The call comes in light of the circulation of a video in which a man was seen physically assaulting a woman in the vicinity of the courthouse in Half-Way Tree, St Andrew.

In the video, the man, who has now been identified as 32-year-old graphic designer Jovan Stephenson, could be seen kicking and stomping on a woman while verbally assaulting the woman, said to be his estranged partner, as she curled up on the ground by the roadside.

The incident is believed to have taken place on Thursday, minutes after Stephenson and the woman reportedly left on another matter.

Stephenson was on Friday arrested by the police and charged with assault occasioning grievous bodily harm.

He pleaded guilty to the charges in the Kingston and St Andrew Parish Court hours later and was remanded until March 30 for sentencing.

Senior Parish Judge Lori-Anne Cole-Montague also ordered him to pay over $250,000 to the woman for the injuries she sustained in the attack.

Expressing horror at the attack, gender advocate Hilary Nicholson said it highlighted the often helplessness that domestic violence victims face.

“It reminds me how difficult is it for a woman to be able to report domestic violence because when she tries to do something, she is at further risk of violence. If not from the original abuser, sometimes she experiences violence from his family or his friends or his community,” Nicholson told The Gleaner.

She charged that the current legislation is inadequate to protect these victims and does not take into account how complicated the issue really is.

Nicholson argued that a key component missing from the legislation is the provision of social services for victims.

NEED FOR RETHINKING

Under sections Three and Four of the Domestic Violence Act, victims can apply for two orders from the court: an occupation order or a protection order. The occupation order gives someone the right to occupy a home and use household items, while the protection order restricts a person’s contact with any victim.

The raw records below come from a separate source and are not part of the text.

Simulation summary

Zn3CrTe4 (I213) by r²SCAN -> volume 29.1 Å³ per atom
Cs3NiO2(O2)2 (P-1) by r2SCAN+U -> volume 22.6 Å³ per atom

formula & case & theory & remark & result \\
\hline
gaseous MoCpBr⁻ & doublet, anion of: bromo(cyclopentadienyl)molybdenum & B2GP-PLYP-D3(BJ)//ωB97X-D3(BJ) & - & electronic energy of the sextet relative to the doublet 0.48 eV \\
gaseous Mo(EtCp)(CO) & name: carbonyl(ethylcyclopentadienyl)molybdenum & ωB97M-V//ωB97X-D3(BJ) & - & electronic energy of the sextet relative to the doublet 0.16 eV; electronic energy of the quartet relative to the doublet 0.27 eV \\
gaseous PdO2⁺ & doublet, cation of: palladium dioxide & ωB97M-V//ωB97X-D3(BJ) & spin-contaminated & electronic energy of the sextet relative to the doublet 0.34 eV \\
gaseous MnCl(CO)5⁺ & doublet, cation of: pentacarbonylchloromanganese & PBE0-D3(BJ)//ωB97X-D3(BJ) & a ground state's spin is unsure & electronic energy of the sextet relative to the doublet 0.38 eV \\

“The whole area of domestic violence needs to be rethought, taking into account the very complex relationships that exist between people who live in a shared domestic area because there are emotional and financial and even sometimes religious relationships that are very complicated and make it difficult for someone to report,” Nicholson said.

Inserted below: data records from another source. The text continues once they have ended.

First-principles data

Cu₃Ni₂ (space group C2/m, No. 12) / PBEsol / mean atomic volume 11 Å³/atom
Co (space group Fm-3m) / PBEsol / density of electronic states g(E) within roughly 0.4 eV on either side of the Fermi level 1.144 states/eV per atom / spin polarization near E_F -61.17 % / maximum local spin moment 1.618 μB; vs experimental value: Co (cubic close-packed (fcc), nanocrystalline, Fm-3m): ordered moment = 1.8 μB (film, 21.6 nm, for Co, 300 K, SQUID magnetometry)
CdHgSe₄Zn₂ (space group P4̄2m, No. 111) / Stillinger-Weber (force field) / mean atomic volume 25 Å³/atom
ZrBeSi (space group P63/mmc), (11-20) surface, 7.4 Å film / PBE (remark: doubtful: the k-points may have missed a band edge, or a crossing of bands) / CBM depth below vacuum 4.5 eV
HfO₈TiVW (space group P2, No. 3) / PBEsol / calculated density 6.674 g/cm^3 / average nearest-neighbor distance 1.939 Å / lattice constant a 5.476 Å / lattice parameter b 5.474 Å / c-axis length 5.577 Å / cell angle beta (conventional cell) 118.7 degrees
LiMnNbO₄ (space group P4₃22, No. 95), N at the O position (N_O) (site 1 of 2), 1 in every 16 substituted / PBE+U (remark: doubtful) / calculated largest eigenvalue gap in the neighborhood of the Fermi level 1.097 eV
MoSSe (space group P3̄m1, No. 164), two-dimensional crystal, 2 monolayers / r²SCAN / ionization potential (IP) 4.7 eV
β-GaSe (space group P63/mmc), sheet, 2 layers / r2SCAN+D3(BJ) / CBM depth below vacuum 3.8 eV; vs experimental value: GaSe (phase not stated): electron affinity = 3.35 eV
ordered PbS₀.₅Se₀.₅ (space group R3̄m, No. 166) / PBEsol (remark: doubtful: it includes the strain energy of another functional's geometry) / ΔH_f -0.5 eV/atom
D022 niobium trialuminide (space group I4/mmm, No. 139) / PBEsol / calculated energy gap 0.0 eV; vs experimental value: NbAl3 (tI8 (Al3Ti type), I4/mmm): band gap = 0 eV (a metal, no gap)
AlCOSc (space group R3̄m, No. 166) / r²SCAN / lattice constant a 3.274 Å / c-axis length 30.11 Å; vs experimental value: a = 3.26, c = 30.116 Å (293 K, X-ray diffraction)
WS₂ (tungsten(IV) sulfide), neutral missing S atom (v_S) in a sheet, 36-atom supercell / revTPSS / calculated largest eigenvalue gap in the neighborhood of the Fermi level 1.321 eV / calculated highest occupied to lowest unoccupied eigenvalue gap 1.321 eV
ordered PdGe₀.₅Si₀.₅ (space group Pmn2₁, No. 31) / PBEsol / lattice constant a 3.475 Å / lattice parameter b 5.688 Å / c-axis length 6.155 Å / calculated density 8.559 g/cm^3 / average nearest-neighbor distance 2.462 Å / avg. distance from Pd to its 10 NNs 2.691 Å
WO₃ (tungstic oxide) (space group Pmmn, No. 59), Nb at the W position (Nb_W), 1-in-8 doping, with -1% equibiaxial strain parallel to (100) / PBEsol (remark: doubtful) / substitution energy 0.3 eV
MgSiN2 (space group R-3m), (11-20) surface, 4.2 Å film / PET-MAD-S 1.6 (machine-learned potential) / surface energy γ 2.9 J m⁻²
ordered Mg₀.₇₅Zn₀.₂₅Se (space group R3̄m, No. 166), (112̄0) surface plane, 3.8 Å thick / PBEsol / ionization potential (IP) 6.4 eV
L21 AlCo₂Fe, (110) surface plane, 6.0 Å thick / WC / WF 4.6 eV
costibite cobalt sulfoantimonide (space group Pmn2₁, No. 31) / PBE / density of electronic states g(E) within roughly 0.4 eV on either side of the Fermi level 0.238 states/eV per atom
Co₃IrSi₄ (space group R3, No. 146) / r²SCAN / lattice constant a 6.339 Å / c-axis length 7.795 Å
Al₂B₄N₃P₃ (space group C2, No. 5) / r2SCAN+rVV10 (remark: doubtful: it includes the strain energy of another functional's geometry) / ΔH_mix relative to AlB₂N₃ (I4̄m2) and AlB₂P₃ (I4̄m2) 467.9 meV per atom
TiMoN (space group Imma), (100) surface, 6.2 Å film / r²SCAN / WF 3.6 eV
PdS₃Se₃Ta₂, two-dimensional crystal / PBE / lattice constant a 3.327 Å / lattice parameter b 18.76 Å / average nearest-neighbor distance 2.467 Å / thickness d from the bottommost to the topmost atom 3.844 Å / avg. distance from S to its 3 NNs 2.448 Å
PtSSe (space group P2₁/m, No. 11), two-dimensional crystal, 2 monolayers / PBE+rVV10L / CBM depth below vacuum 4.7 eV
orthorhombic CuO₂Sr, (001) surface plane, 8.0 Å thick / LDA / calculated energy gap 0.5 eV; vs experimental value: bulk CuO2Sr (Cmcm): band gap = 1.42 eV (single crystal, 300 K, polarized absorption)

Additionally, she contends that because domestic violence is such a “massive problem”, all local police stations should be equipped with a domestic violence unit.

“While they may be linked to the justice system, and to the Jamaica Constabulary Force, they need to not always be located within a police station because that can make it very difficult for somebody to report,” she further said.

A 2022 report by Caribbean Policy Research Institute (CAPRI) revealed that Jamaica has the second-highest rate of femicide and one of the highest rates of intimate partner violence in the world.

It is why Nicholson is also advocating for harsher penalties for perpetrators of domestic violence.

Meanwhile, pointing to a recent case where a supermarket supervisor who shot and killed his 24-year-old girlfriend in Manchester had his murder charge reduced to manslaughter after he indicated in his caution statement that he was provoked by the victim, gender activist Dr Nadeen Spence said this is a reflection of the society’s tendency to justify intimate partner violence.

“Because the court had accepted that she apparently provoked her murder because she took money from him, so he was apparently justified in killing her. She provoked him,” Spence lamented.

But asserting that there is no justification for intimate partner violence, she told The Gleaner that a message needs to be sent to men who have the inclination to beat women.

She also chided Jamaicans for their seeming acceptance of domestic violence.

“In Jamaica, the society would hear that this man is beating up the woman and you know what people would ask, ‘Weh she do?’ People would begin to share their opinions as to why a man would beat up his wife,” she said.

Last June, Gender Affairs Minister Olivia Grange said that work was advancing on the new Domestic Violence Act with a draft bill already created. It is yet to be passed.